*Excerpted passage*:
William Morris's News from Nowhere


William Morris’s utopian novel News from Nowhere was written in 1890. Morris imagines a future in which common ownership and democratic control of the production of life’s necessities are based in a pastoral paradise. The story is narrated in the first person by a man who wakes on the banks of the Thames, transported centuries into the future. In this transformed land, there is no private property, no industrialisation, no money, no capitalist system. All members of society work co-operatively and take pleasure in their labour. Reluctantly, the narrator returns to his own time, resolved to make this future a reality. 

How does News from Nowhere relate to H G Wells's The Time Machine

H G Wells knew Morris slightly, and in his autobiography (1934) writes about visiting Morris’s house in Hammersmith, where the socialists held meetings – Wells too was a socialist and writes of wearing a red tie to show his affiliation. 

Morris’s utopian view of the future is classless, and thus contrasts distinctly with H G Wells’s view, as expressed in The Time Machine, in which the relationship between the Morlocks and the Eloi is one of fear and dependency. While maintaining some gender-based roles for women, Morris’s society is free from the restraints of education in childhood, the nuclear family, and the burden of possessions. 

Ten years after The Time Machine, Wells wrote the first of his utopian novels A Modern Utopia, which describes an alternative world history; later utopian novels In the Days of the Comet (1906) and The Shape of Things to Come (1933) are based on the premise of the aversion of catastrophe.

Full title:
News from Nowhere
1890, London
William Morris
Usage terms
Public Domain
Held by
British Library

Related articles

Class in The Time Machine

Article by:
Matthew Taunton
Poverty and the working classes, Visions of the future, Fin de siècle

Dr Matthew Taunton reveals how The Time Machine reflects H G Wells’s fascination with class division, the effects of capitalism and the evolution of the human race.

Victorian utopias

Article by:
Marcus Waithe
Visions of the future

The nature of the ideal society has occupied philosophers and writers for millennia. Here Dr Marcus Waithe considers how Victorian writers such as H G Wells, William Morris and Edward Bulwer-Lytton re-imagined their own society and envisaged utopian futures.

Where the grass is greener: the dream of utopia

Article by:
Mike Ashley
Visions of the future

Mike Ashley describes how 20th-century writers dreamed up new and better worlds in their fiction – while at the same time confronting the likelihood that no imagined world, however good, could suit everyone.

*Required work*:
• 1. From the page about News from Nowhere, list everything that the transformed land in the novel is said to have none of.
• 2. Decide whether each statement agrees with the page about News from Nowhere. Answer yes or no, and quote the deciding words.
(a) The narrator wakes beside the Thames.
(b) Wells wrote A Modern Utopia before The Time Machine.
(c) Morris's society keeps no gender-based roles for women.
• 3. Using the page about News from Nowhere, answer each question.
(a) In what year was News from Nowhere written?
(b) Where was the Morris house that Wells visited?
(c) Who wrote the article "Victorian utopias"?

*Recorded data*:
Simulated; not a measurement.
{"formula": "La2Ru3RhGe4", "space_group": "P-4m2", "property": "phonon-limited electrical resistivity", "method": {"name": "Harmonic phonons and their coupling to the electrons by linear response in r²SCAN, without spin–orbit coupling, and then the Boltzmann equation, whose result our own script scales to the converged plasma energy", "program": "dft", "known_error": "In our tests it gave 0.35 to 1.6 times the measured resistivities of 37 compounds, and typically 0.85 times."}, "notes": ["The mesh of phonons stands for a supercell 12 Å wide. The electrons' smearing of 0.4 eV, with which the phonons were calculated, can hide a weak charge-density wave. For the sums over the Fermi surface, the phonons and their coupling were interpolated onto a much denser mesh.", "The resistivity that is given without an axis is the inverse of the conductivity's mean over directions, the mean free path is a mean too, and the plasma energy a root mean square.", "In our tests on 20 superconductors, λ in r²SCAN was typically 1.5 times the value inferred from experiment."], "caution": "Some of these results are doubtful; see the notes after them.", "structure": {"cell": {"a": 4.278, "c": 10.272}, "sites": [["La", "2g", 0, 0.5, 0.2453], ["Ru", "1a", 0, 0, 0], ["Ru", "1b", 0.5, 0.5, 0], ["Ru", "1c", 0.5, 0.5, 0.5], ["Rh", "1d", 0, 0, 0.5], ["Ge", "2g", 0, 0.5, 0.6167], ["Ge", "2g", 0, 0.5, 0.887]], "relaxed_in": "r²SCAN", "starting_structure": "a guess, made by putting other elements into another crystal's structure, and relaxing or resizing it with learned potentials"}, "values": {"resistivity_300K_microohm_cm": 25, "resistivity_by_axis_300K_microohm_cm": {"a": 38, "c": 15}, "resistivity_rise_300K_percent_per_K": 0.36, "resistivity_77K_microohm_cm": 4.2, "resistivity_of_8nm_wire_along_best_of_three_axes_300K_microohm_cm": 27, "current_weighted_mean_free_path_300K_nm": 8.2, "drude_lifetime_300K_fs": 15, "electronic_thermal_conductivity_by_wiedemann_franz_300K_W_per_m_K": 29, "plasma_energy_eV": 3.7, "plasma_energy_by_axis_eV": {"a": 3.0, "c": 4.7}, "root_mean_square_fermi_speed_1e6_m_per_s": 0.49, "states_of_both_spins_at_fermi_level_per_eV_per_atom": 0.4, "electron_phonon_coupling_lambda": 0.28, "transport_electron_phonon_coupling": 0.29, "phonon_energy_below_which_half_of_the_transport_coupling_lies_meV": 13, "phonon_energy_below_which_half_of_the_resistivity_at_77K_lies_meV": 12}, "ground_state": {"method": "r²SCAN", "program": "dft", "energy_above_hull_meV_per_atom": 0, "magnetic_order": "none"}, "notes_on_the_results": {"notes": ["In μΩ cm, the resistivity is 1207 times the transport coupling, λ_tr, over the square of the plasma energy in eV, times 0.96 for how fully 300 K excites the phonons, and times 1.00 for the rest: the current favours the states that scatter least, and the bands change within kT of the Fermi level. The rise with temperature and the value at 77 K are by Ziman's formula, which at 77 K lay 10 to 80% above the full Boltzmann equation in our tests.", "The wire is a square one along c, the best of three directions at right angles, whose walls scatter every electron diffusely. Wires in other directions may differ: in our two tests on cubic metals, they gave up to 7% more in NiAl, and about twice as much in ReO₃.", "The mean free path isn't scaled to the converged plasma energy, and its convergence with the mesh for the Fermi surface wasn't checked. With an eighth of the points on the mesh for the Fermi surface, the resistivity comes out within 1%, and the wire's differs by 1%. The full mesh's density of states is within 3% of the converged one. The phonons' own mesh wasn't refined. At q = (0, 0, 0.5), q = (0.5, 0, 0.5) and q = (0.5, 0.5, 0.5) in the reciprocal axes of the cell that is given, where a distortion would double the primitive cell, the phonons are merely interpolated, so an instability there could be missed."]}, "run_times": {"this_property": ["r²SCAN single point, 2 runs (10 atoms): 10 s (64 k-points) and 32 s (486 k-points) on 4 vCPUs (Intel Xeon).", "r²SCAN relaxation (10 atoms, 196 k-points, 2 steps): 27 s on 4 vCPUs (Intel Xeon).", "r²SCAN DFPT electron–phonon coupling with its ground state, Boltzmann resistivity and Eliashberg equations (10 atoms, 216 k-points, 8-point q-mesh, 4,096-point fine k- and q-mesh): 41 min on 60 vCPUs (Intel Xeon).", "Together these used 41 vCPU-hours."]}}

*List of solutions*:
• 1. private property, industrialisation, money, capitalist system

• 2.
(a) Yes: "a man who wakes on the banks of the Thames"
(b) No: "Ten years after The Time Machine, Wells wrote the first of his utopian novels A Modern Utopia"
(c) No: "While maintaining some gender-based roles for women"

• 3.
(a) 1890
(b) Hammersmith
(c) Dr Marcus Waithe